Clement told the News that certain "outside interests" pressured her to vote against the measure while she was deliberating — but refused to identify what those interests were.

Justice David Viviano, the other Republican-nominated justice who voted in favor of the ballot measure, corroborated his colleague's account and said it was an unprecedented move.

"People are entitled to their own viewpoints on how a case should be decided,” Viviano told the News. “But it is inappropriate to direct those views at a member of the court while the case is being decided.”

The Michigan Republican Party recently left Clement's name off of door hangers featuring candidates up for election in November at the behest of volunteers who cited a "multitude of rulings" the justice made that they disagreed with.

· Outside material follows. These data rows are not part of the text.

r2SCAN run on Cu3Pd in No. 194 finished: volumetric mass density = 9.96 g/cc, decomposition energy (negative if stable) = 11 meV atom⁻¹, crystal binding energy relative to isolated atoms = 4.04 eV per atom, electronic DOS g(EF) = 0.35 per eV per atom
r2SCAN run on orthorhombic Ru2Ge3 finished: volumetric mass density = 9.19 g/cc, decomposition energy (negative if stable) = -85 meV atom⁻¹, crystal binding energy relative to isolated atoms = 5.17 eV per atom [experimental value: density = 9.23 g/cm³ (orthorhombic Ru2Ge3 type, X-ray density)]
r2SCAN run on InBi2TlLi8O12 in No. 3 finished: volumetric mass density = 6.46 g/cc, decomposition energy (negative if stable) = 20 meV atom⁻¹, crystal binding energy relative to isolated atoms = 3.96 eV per atom
r2SCAN run on ordered Mg0.75Zn0.25S in No. 31 finished: volumetric mass density = 2.53 g/cc, decomposition energy (negative if stable) = 24 meV atom⁻¹, crystal binding energy relative to isolated atoms = 3.77 eV per atom
r2SCAN run on CuNa15Si16O16N16 in No. 1, spin-restricted finished: volumetric mass density = 3.02 g/cc, crystal binding energy relative to isolated atoms = 5.26 eV per atom
r2SCAN+rVV10 run on AlCa3LiAs2S2 in No. 14 finished: volumetric mass density = 3.12 g/cc, decomposition energy (negative if stable) = -26 meV atom⁻¹, crystal binding energy relative to isolated atoms = 4.39 eV per atom
r2SCAN run on 4H-SiC finished: volumetric mass density = 3.22 g/cc, decomposition energy (negative if stable) = -299 meV atom⁻¹, crystal binding energy relative to isolated atoms = 6.44 eV per atom [experimental value: density = 3.2 g/cm³ (4H); SiC (phase not stated): cohesive energy = 283 kcal/mol (heat of vaporization)]
r2SCAN run on Pd8Fe in No. 71 finished: volumetric mass density = 11.38 g/cc, decomposition energy (negative if stable) = 17 meV atom⁻¹, crystal binding energy relative to isolated atoms = 4.25 eV per atom, electronic DOS g(EF) = 0.91 per eV per atom
r2SCAN+U+rVV10 run on Mo9Ni5O32 in No. 3 finished: volumetric mass density = 5.43 g/cc, decomposition energy (negative if stable) = 43 meV atom⁻¹
r2SCAN run on Ir24Ge2O3 in No. 2 finished: volumetric mass density = 19.13 g/cc, decomposition energy (negative if stable) = 100 meV atom⁻¹, crystal binding energy relative to isolated atoms = 6.65 eV per atom, electronic DOS g(EF) = 0.68 per eV per atom
r2SCAN+rVV10 run on PoO4Te in No. 62 finished: volumetric mass density = 7.03 g/cc, decomposition energy (negative if stable) = 13 meV atom⁻¹, crystal binding energy relative to isolated atoms = 3.85 eV per atom
r2SCAN run on BiY2TlO7 in No. 5 finished: volumetric mass density = 7.51 g/cc, crystal binding energy relative to isolated atoms = 5.19 eV per atom
r2SCAN run on Fe4MnTe4 in No. 25 finished: volumetric mass density = 6.20 g/cc, crystal binding energy relative to isolated atoms = 3.57 eV per atom
r2SCAN+rVV10 run on Th3C4As in I-42m finished: volumetric mass density = 8.88 g/cc, decomposition energy (negative if stable) = 148 meV atom⁻¹, crystal binding energy relative to isolated atoms = 7.20 eV per atom, electronic DOS g(EF) = 0.61 per eV per atom
r2SCANh run on CaY8Mn7O24 in P-1 finished: volumetric mass density = 5.53 g/cc, decomposition energy (negative if stable) = 26 meV atom⁻¹
r2SCANh run on Sn15MoGe8Si7As in No. 1 finished: volumetric mass density = 5.12 g/cc, decomposition energy (negative if stable) = 230 meV atom⁻¹
r2SCAN+rVV10 run on PbBaS2 in No. 14 finished: volumetric mass density = 5.57 g/cc, decomposition energy (negative if stable) = 0 meV atom⁻¹, crystal binding energy relative to isolated atoms = 4.43 eV per atom
r2SCAN+rVV10 run on Pt3Te2 in No. 155 finished: volumetric mass density = 13.33 g/cc, crystal binding energy relative to isolated atoms = 4.92 eV per atom, electronic DOS g(EF) = 0.30 per eV per atom
r2SCAN+rVV10 run on Al3Ir4CsGe in No. 129 finished: volumetric mass density = 10.95 g/cc, crystal binding energy relative to isolated atoms = 5.91 eV per atom, electronic DOS g(EF) = 0.277 per eV per atom
r2SCAN run on Ga2Ni12FeSb in No. 139 finished: volumetric mass density = 9.30 g/cc, decomposition energy (negative if stable) = 19 meV atom⁻¹, crystal binding energy relative to isolated atoms = 4.48 eV per atom, electronic DOS g(EF) = 0.70 per eV per atom
r2SCAN+rVV10 run on Cd2Sb3I in No. 15 finished: volumetric mass density = 6.02 g/cc, decomposition energy (negative if stable) = -5 meV atom⁻¹, crystal binding energy relative to isolated atoms = 2.31 eV per atom
r2SCAN run on La3AlSe6 in Cmc21 finished: volumetric mass density = 5.14 g/cc, decomposition energy (negative if stable) = 6 meV atom⁻¹, crystal binding energy relative to isolated atoms = 5.08 eV per atom
PBEsol run on Ta2Ga9Ca8CsSi6TeO42 in No. 5 finished: volumetric mass density = 4.62 g/cc, decomposition energy (negative if stable) = 24 meV atom⁻¹
r2SCAN run on GeMoO5 in No. 85 finished: volumetric mass density = 4.73 g/cc, decomposition energy (negative if stable) = 56 meV atom⁻¹, crystal binding energy relative to isolated atoms = 5.29 eV per atom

In spite of refusing to name the groups who she says pressured her, the justice claimed there has "absolutely been an effort at bullying and intimidation.”

“I would hope that people would look at me as an example and have faith in the judicial system that we stand up to it,” Clement said. “I swore an oath to the people, not to special interests to do their will."

Michigan's Gov. Rick Snyder, who nominated Clement, issued a statement supporting her to the News that touted her as a "great asset to the Supreme Court" who brings "varied experience to the bench."

"Gov. Snyder supports Justice Clement as much today as he did the day he appointed her," the statement read, "when he said she was 'someone who will faithfully adhere to the proper role of the judiciary.'"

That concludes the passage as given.